Is America Uniquely “Under God”?
As a rallying slogan for our civil religion, the proclamation that we are “one nation under God” arguably serves a useful social function, for it gives many Americans a sense of shared values and vision. But it is not a slogan kingdom people in America should take too seriously. We must always remember that, while some nations serve law and order better than others, the powers that govern all nations are to a significant extent corrupted by the polluting influence of Satan. We should know that part of this influence is manifested in violent, nationalistic pride, often buttressed by a nationalistic religion. We are to live in such a way that we manifest the radical difference between the kingdom of God and every version of the kingdom of the world. Our job, in other words, is to manifest the holiness of the kingdom of God, and that is how we are to be a light of hope to the world.
When the theocratic-sounding slogan “one nation under God” is taken too seriously, it makes people think of America along the lines of Israel and the Old Testament rather than Jesus and the New Testament. But there are at least two conceptual problems with the Israel-theocratic paradigm.

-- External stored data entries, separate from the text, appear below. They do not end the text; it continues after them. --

Simulation summary

compound	symmetry	theory	DOS within ~0.2 eV of E_F [states/eV per atom]
hexagonal ZnZrPd2	P63/mmc, No. 194	DFT-LDA	0.519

DFT results

[r2SCAN+SOC] Ag2CdSiS3Te (Cm): mean electron effective mass = 0.18 electron masses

Compound; Method; Unrelaxed work of separation [J/m²]; Spacing [Å]; Work function of the contact [eV]; Change of vacuum level on adding the sheet [eV]
monolayer MoSi2N4 on Al(110); r2SCAN+rVV10; 0.278; 3.464; 4.044; -0.316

LAK on r2SCAN geometries predicts that a Zn atom (bonded to 5 O; 2.63 Å from the defect) at interstitial H (charge -1; as a hydroxyl; nearest metals Ga at 2.4 Å, Ga at 2.6 Å, Zn at 2.6 Å, In at 2.7 Å and In at 2.8 Å) in amorphous InGaZnO_x (In/Ga/Zn molar ratio 5/1/3) (remark: such values missed their lab check; a learned potential made the glass; it may ionize in a larger cell; metals trap two of the electrons, and in HSE06 such forms are almost never as stable as charge +1; includes a lasting rearrangement of the glass) has a C_Q (e²qQ/h) of ⁶⁷Zn of -11.8 MHz.
DFT (r2SCAN) predicts that a Zn atom (bonded to 4 O; 3.40 Å from the defect) at an O vacancy holding one H (charge +1; as H on metal; the missing O was bonded to 2 In and 1 Zn; nearest metals Zn at 2.1 Å, In at 2.1 Å, In at 2.1 Å, Ga at 3.0 Å and Zn at 3.5 Å) in a-InGaZnO<sub>4</sub> (cooling rate 3 K/ps) (remark: such values missed their lab check; a learned potential made the glass) has a C_Q (e²qQ/h) of ⁶⁷Zn of -26.0 MHz and an electric-field-gradient (EFG) asymmetry η of 0.77.
DFT (r2SCAN) predicts that a Zn atom (bonded to 4 O at 1.93 to 2.13 Å) in amorphous InGaZnO_x (In/Ga/Zn molar ratio 1/1/4) (quenched structure 1, no defects) (remark: such values missed their lab check; a learned potential made the glass) has a C_Q (e²qQ/h) of ⁶⁷Zn of -20.8 MHz and an electric-field-gradient (EFG) asymmetry η of 0.76.
DFT (r2SCAN) gives a Zn atom (bonded to 3 O; to 4 O without the defect; 3.43 Å from the defect) at interstitial H (charge -1; as a hydroxyl; nearest metals Zn at 2.4 Å, Ga at 2.5 Å, Zn at 2.6 Å, In at 2.8 Å and In at 3.0 Å) in amorphous InGaZnO_x (In/Ga/Zn molar ratio 5/1/6) (remark: such values missed their lab check; a learned potential made the glass; it may ionize in a larger cell; metals trap two of the electrons, and in HSE06 such forms are almost never as stable as charge +1) a C_Q (e²qQ/h) of ⁶⁷Zn of 18.0 MHz and an electric-field-gradient (EFG) asymmetry η of 0.15.
DFT (r2SCAN) gives a Zn atom (bonded to 5 O; 2.81 Å from the defect) at interstitial H (charge +1; as a hydroxyl; nearest metals Zn at 2.5 Å, Zn at 2.7 Å, Zn at 2.8 Å, In at 2.9 Å and Ga at 3.6 Å) in amorphous InGaZnO_x (In/Ga/Zn molar ratio 4/2/3) (remark: such values missed their lab check; a learned potential made the glass) a C_Q (e²qQ/h) of ⁶⁷Zn of -22.7 MHz and an electric-field-gradient (EFG) asymmetry η of 0.53.
LAK on r2SCAN geometries gives a Zn atom (bonded to 4 O; 2.64 Å from the defect) at interstitial H (charge +1; as a hydroxyl; nearest metals Ga at 2.2 Å, Zn at 2.4 Å, Zn at 2.5 Å, Zn at 2.6 Å and Ga at 2.7 Å) in amorphous Ga-Zn mixed oxide with a molar Ga-to-Zn ratio of 1:1 (remark: such values missed their lab check; a learned potential made the glass) a C_Q (e²qQ/h) of ⁶⁷Zn of -32.1 MHz.
HSE06 on r2SCAN geometries gives a Zn atom (bonded to 4 O; 2.63 Å from the defect) at interstitial H (charge -1; as H on metal; nearest metals Ga at 1.6 Å, Ga at 2.3 Å, Zn at 2.6 Å, Zn at 3.1 Å and Zn at 3.3 Å) in amorphous InGaZnO_x (In/Ga/Zn molar ratio 1/3/6) (remark: such values missed their lab check; a learned potential made the glass; usually not the lowest form at this charge) a C_Q (e²qQ/h) of ⁶⁷Zn of -18.2 MHz.
LAK on r2SCAN geometries gives a Zn atom (bonded to 4 O; 3.56 Å from the defect) at interstitial H (charge +1; as a hydroxyl; nearest metals Ga at 2.4 Å, In at 2.6 Å, In at 2.7 Å, In at 3.0 Å and Ga at 3.3 Å) in amorphous InGaZnO_x (In/Ga/Zn molar ratio 2/2/1) (remark: such values missed their lab check; a learned potential made the glass; includes a lasting rearrangement of the glass; the sign means little, as η is near 1) a C_Q (e²qQ/h) of ⁶⁷Zn of -18.7 MHz.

Simulation summary

amorphous InGaZnO4 of low density (4.75 g/cm³), Zn atom (bonded to 4 O at 1.91 to 2.09 Å), defect-free, quenched sample 2
functional: r2SCAN with semicore states
remark: such values missed their lab check; a learned potential made the glass
C_Q (e²qQ/h) of ⁶⁷Zn: 14.0 MHz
DFT results

monoclinic Sr5MgS6 (space group C2/m) | DFT (r2SCAN) | E_f: -2.30 eV/atom
cubic IrIn2 (space group Fm-3m) | PET-OMAD-S (machine-learned potential) | Voigt–Reuss–Hill shear modulus: 30.79 GPa | Young's modulus (Voigt–Reuss–Hill average): 84.57 GPa | elastic modulus C11: 153.1 GPa | elastic modulus C12: 90.06 GPa | elastic modulus C44: 30.33 GPa | polycrystalline Poisson's ratio ν (Hill average): 0.373
Hf2Sn (space group I4/mmm) | DFT (r2SCAN) | atomic volume: 21.6 Å³/atom
tetragonal In2GaAlS4 (space group I-4) | hybrid DFT (HSE06) (remark: without LO-TO splitting) | highest-frequency Γ mode without LO–TO splitting: 441 cm-1
2H-WSe2 | r2SCAN+D3(BJ) | lowest q = 0 optical phonon frequency ν_opt (minus sign if imaginary): 22.44 cm-1
In3GaSe3S (space group Cm), at 6 GPa | r2SCAN+D3(BJ) | maximum first-shell Ga–neighbour separation r_max: 2.569 Å | volume strain ε_V: -12.63 %
tetragonal LaIr2B2N (space group I4/mmm), uniaxially strained by +0.8% along [001] | hybrid DFT (HSE06) | atomic volume: 12.7 Å³/atom
tetragonal Mg5CdPt4Au2 (space group I4/mmm) | MS0 | electronic density of states near the Fermi level (within about 0.4 eV): 0.245 states/eV per atom | enthalpy of mixing ΔH_mix from the P4/mmm end members Mg3Pt2Au and Cd3Pt2Au: 3.011 meV/atom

First, there is no reason to believe America ever was a theocracy. Unlike Israel, we have no biblical or empirical reason to believe God ever intended to be king over America in any unique sense. True, some of those who were part of the original European conquest of this continent claim this, but why believe they are right?
Undoubtedly, part of the reason some Christians accept this claim is the fact that fallen humans have always tended to fuse religious and nationalistic and tribal interests. We want to believe that God is on our side, supports our causes, protects our interest, and ensures our victories — which, in one form or another, is precisely what most of our nationalistic enemies also believe. So it has been for most people throughout history.

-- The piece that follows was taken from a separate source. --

Calculated properties

| formula | case | method | remark | solution energy (taking up HF and NH3 and giving off H2O) [eV per N] | change in vacuum-level discontinuity on dopant incorporation (surface near the dopants minus remote surface) [eV] |
|---|---|---|---|---|---|
| isolated slab with 6 metal-atom layers built from bulk P42/nmc HfO₂ in the (101) orientation | indexed on a 3.6 × 3.6 × 5.2 Å cell, bare, doped with 1 N for O and 1 F for O per 45 Å² cell, dopants in the outermost cation layer | LDA on r2SCAN+rVV10 geometries | not checked against measurements; the doped film is only metastable | 0.991 | -0.26 |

The second fundamental problem with viewing America as a theocracy is that God’s theocratic program in the Old Testament was temporary, conditional—and ultimately abandoned. God formed Israel to be a distinct, set apart, holy people in order to use them to reach the whole world. Through the descendants of Abraham, all the families of the world were to be blessed (Gen 12:2-3). The Israelites were to be God’s ministers, his priests to the world. God took great pains (and inflicted great pains) to get his people into the “the Promised Land” because it was strategic in accomplishing this global mission.

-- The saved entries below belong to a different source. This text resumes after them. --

Calculations on Pm-3m VIr3(100) on Pnma Ni2Si(001) with r2SCAN+rVV10 yield a W<sub>sep</sub> of 4.98 J m-2, a shortest nearest-neighbour distance across the interface of 2.19 Å and an interfacial contact potential of 0.60 eV.

With HSE06 hybrid DFT, we obtain for zinc substitution for gallium at the NiAl(001)/GaAs(001) interface (1.56×10¹⁴ per cm²) (remark: a nearly equal site gives another shift; a coarse k-mesh; a lone dopant may differ; an idealized interface; the same calculation in r2SCAN failed its lab check on Si and Ge) an electron Schottky barrier height shift, doped minus undoped of 0.05 eV.

Calculations on Pm-3m YAg(100) on P-4m2 AlGaAs2(001) [zincblende (100)] with r2SCAN+rVV10 (remark: this method failed a lab check: work of separation) yield a W<sub>sep</sub> of 2.33 J m-2.

With r2SCAN meta-GGA, we obtain for Bi substituting for Ge or Si at the Ge/Si(111) heterointerface (1.95×10¹⁴ per cm²) an impurity energy at the interface relative to the Si interior of 0.01 eV, an impurity energy at the interface relative to the Ge interior of -0.19 eV and a partitioning energy (bulk Ge minus bulk Si) of 0.19 eV.

With r2SCAN meta-GGA, we obtain for a largely disordered SrW electrode on a-HfO<sub>2</sub> (remark: a learned potential made the glass) a metal work function after separation from the dielectric of 2.761 eV and a work of separation W<sub>sep</sub> without relaxation of 3.271 J m-2.

Calculations on the BiAl0.25Sc0.75O3/K0.5Na0.5NbO3 heterojunction on a (001) PrScO3 substrate with a dielectric-dependent hybrid with spin–orbit coupling yield a valence band offset (BiAl<sub>0.25</sub>Sc<sub>0.75</sub>O<sub>3</sub> relative to K<sub>0.5</sub>Na<sub>0.5</sub>NbO<sub>3</sub>) of 0.486 eV, a computed E<sub>g</sub>(BiAl<sub>0.25</sub>Sc<sub>0.75</sub>O<sub>3</sub>) of 3.201 eV and a computed E<sub>g</sub>(K<sub>0.5</sub>Na<sub>0.5</sub>NbO<sub>3</sub>) of 2.875 eV.

With HSE06 with r2SCAN's spin-orbit shift, we obtain for the SnSe<sub>2</sub>/HfSSe vdW heterojunction a computed E<sub>g</sub>(HfSSe) of 1.411 eV and a computed E<sub>g</sub>(SnSe<sub>2</sub>) of 1.452 eV.

With r2SCAN+rVV10, we obtain for a cubic TaIr<sub>3</sub>(110)/monoclinic ScAl<sub>3</sub>N<sub>4</sub>(010) [wurtzite (11-20)] stack a shortest nearest-neighbour distance across the interface of 1.95 Å and an interface dipole of 1.09 eV.

With r2SCAN+rVV10, we obtain for a monoclinic TiS<sub>3</sub>(001)/rhombohedral Ga<sub>7</sub>Te<sub>10</sub>(01-12) stack a W<sub>sep</sub> of 0.33 J m-2, a shortest nearest-neighbour distance across the interface of 2.40 Å and an interface dipole of 0.74 eV.

Calculations on a La/GaP(110) Schottky junction with r2SCAN with HSE06 band edges (remark: this method failed a lab check: a barrier's change between two contacts on one III–V crystal; this method failed a lab check: a barrier's change between two nitrides or other such compounds on Si or Ge) yield an electron Schottky barrier of 0.99 eV and a hole Schottky barrier of 1.25 eV.

Calculations on Pm-3m VIr3(111) on P63/mmc Nb2GaC(0001) with r2SCAN+rVV10 yield a W<sub>sep</sub> of 5.91 J m-2, a shortest nearest-neighbour distance across the interface of 2.54 Å and an interfacial contact potential of 0.68 eV.

With r2SCAN+rVV10 with HSE06 band edges, we obtain for the WSe<sub>2</sub>/PtSe<sub>2</sub> vdW heterojunction a conduction band offset (WSe<sub>2</sub> relative to PtSe<sub>2</sub>) of 0.523 eV.

Calculations on the a-Ba<sub>0.6</sub>Si<sub>0.4</sub>O<sub>1.4</sub>/Ge<sub>7</sub>Sn interface with dielectric-dependent PBE0 (remark: a learned potential made the glass; this method failed its lab check) yield a computed band-gap energy of the gate insulator of 6.279 eV.

With r2SCAN with hybrid band edges, we obtain for the a-Ta<sub>0.6</sub>Nb<sub>0.4</sub>O<sub>2.5</sub>/4H-SiC interface (remark: a learned potential made the glass) a hole tunneling barrier of 2.084 eV.

With r2SCAN+rVV10, we obtain for a trigonal Hf<sub>2</sub>N<sub>2</sub>S(0001)/monoclinic As<sub>2</sub>Te<sub>3</sub>(001) stack a W<sub>sep</sub> of 0.42 J m-2, a shortest nearest-neighbour distance across the interface of 1.96 Å and an interface dipole of 0.09 eV.

Calculations on a trigonal ZrS<sub>2</sub>(0001)/cubic CdTe(110) junction with r2SCAN+rVV10 with HSE06 band edges yield a valence band offset (ZrS<sub>2</sub> relative to CdTe) of -1.33 eV and a conduction band offset (ZrS<sub>2</sub> relative to CdTe) of -0.95 eV.

With r2SCAN+rVV10 with HSE06 band edges, we obtain for a stannite Cu<sub>2</sub>CdSnTe<sub>4</sub>(001)/monoclinic As<sub>2</sub>Se<sub>3</sub>(010) junction a valence band offset (Cu<sub>2</sub>CdSnTe<sub>4</sub> relative to As<sub>2</sub>Se<sub>3</sub>) of 1.09 eV and a conduction band offset (Cu<sub>2</sub>CdSnTe<sub>4</sub> relative to As<sub>2</sub>Se<sub>3</sub>) of -0.37 eV.

With r2SCAN+rVV10 with HSE06 band edges, we obtain for a tetragonal CuAlSe<sub>2</sub>(110)/tetragonal ZnGeP<sub>2</sub>(110) junction (remark: not checked against measurements) a valence band offset (CuAlSe<sub>2</sub> relative to ZnGeP<sub>2</sub>) of -0.33 eV and a conduction band offset (CuAlSe<sub>2</sub> relative to ZnGeP<sub>2</sub>) of 0.11 eV.

With r2SCAN+rVV10, we obtain for a L12 ThRh<sub>3</sub>(110)/monoclinic TiS<sub>3</sub>(001) stack (remark: this method failed a lab check: work of separation) a W<sub>sep</sub> of 2.24 J m-2.

Calculations on amorphous MgSiO3 on monolayer WSe2 with dielectric-dependent PBE0 (remark: a learned potential made the glass; this method failed its lab check) yield a computed band-gap energy of the gate insulator of 7.860 eV.

Calculations on the Al<sub>x</sub>Ga<sub>1−x</sub>Sb (x = 0.125)/In<sub>0.0625</sub>Al<sub>0.25</sub>Ga<sub>0.6875</sub>Sb heterojunction on a (001) GaSb substrate with HSE06 with spin–orbit coupling yield a conduction band offset (In<sub>0.0625</sub>Al<sub>0.25</sub>Ga<sub>0.6875</sub>Sb relative to Al<sub>0.125</sub>Ga<sub>0.875</sub>Sb) of 0.101 eV, a valence band offset (Al<sub>0.125</sub>Ga<sub>0.875</sub>Sb relative to In<sub>0.0625</sub>Al<sub>0.25</sub>Ga<sub>0.6875</sub>Sb) of 0.027 eV, a computed E<sub>g</sub>(Al<sub>0.125</sub>Ga<sub>0.875</sub>Sb) of 0.716 eV and a computed E<sub>g</sub>(In<sub>0.0625</sub>Al<sub>0.25</sub>Ga<sub>0.6875</sub>Sb) of 0.844 eV.

Calculations on F-43m ZnTe(100) on Amm2 BaTiO3(100) with r2SCAN+rVV10 yield a W<sub>sep</sub> of 0.65 J m-2, a shortest nearest-neighbour distance across the interface of 2.06 Å and an interface dipole of 0.93 eV.

With r2SCAN+rVV10, we obtain for the Pb(111)–YVO<sub>4</sub>(110) interface an interfacial separation of 2.68 Å.

With r2SCAN+rVV10, we obtain for P63/mmc InSe(0001) on Pnma Sr2Si(100) a W<sub>sep</sub> of 0.58 J m-2, a shortest nearest-neighbour distance across the interface of 3.10 Å and an interface dipole of 1.93 eV.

This nationalistic program, however, never worked well, and Israel eventually demanded an earthly king like other nations. Many of their leaders didn’t listen to God and drove the country into ruin. Even more tragically, Israel forgot that its unique calling was not an end in itself. They were supposed to be set apart from the world so that they could effectively serve the world. But like so much of the church today, they became prideful of their unique holiness and judgmental of the people they were called to serve.
God, therefore, abandoned this nationalistic means of transforming the world. While God is by no means through with Israel, he is no longer using them or any other nation to grow his kingdom on the earth. The kingdom is now growing through Jesus Christ who lives in and through his corporate body.
Unlike the nation of Israel, This new “royal priesthood” (one Peter 2:9) is not to be conditioned by any nationalistic, ethnic, or ideological alliances. To the contrary, it is to be comprised of people from every tribe and every nation. Through his death and resurrection, Jesus utterly abolished all the typical kingdom-of-the-world categories that divide people: nation, race, gender, social, and economic status, and so on. And inasmuch as the church is called to manifest everything Jesus died for, manifesting this divisionless “new humanity” lies at the heart of the kingdom commission.
In light of this, we must conclude that any suggestion that God has returned to his Old Testament theocratic mode of operation — as in raising up America as a uniquely favored nation — is not only unwarranted, it is a direct assault on the distinct holiness of Jesus Christ and the kingdom he died to establish. While one may or may not contend that America wields the sword more justly than most other versions of the kingdom of the world, under no circumstances is a kingdom-of-God participant justified in claiming that it is a nation that is more “under God” than any other nation in the world.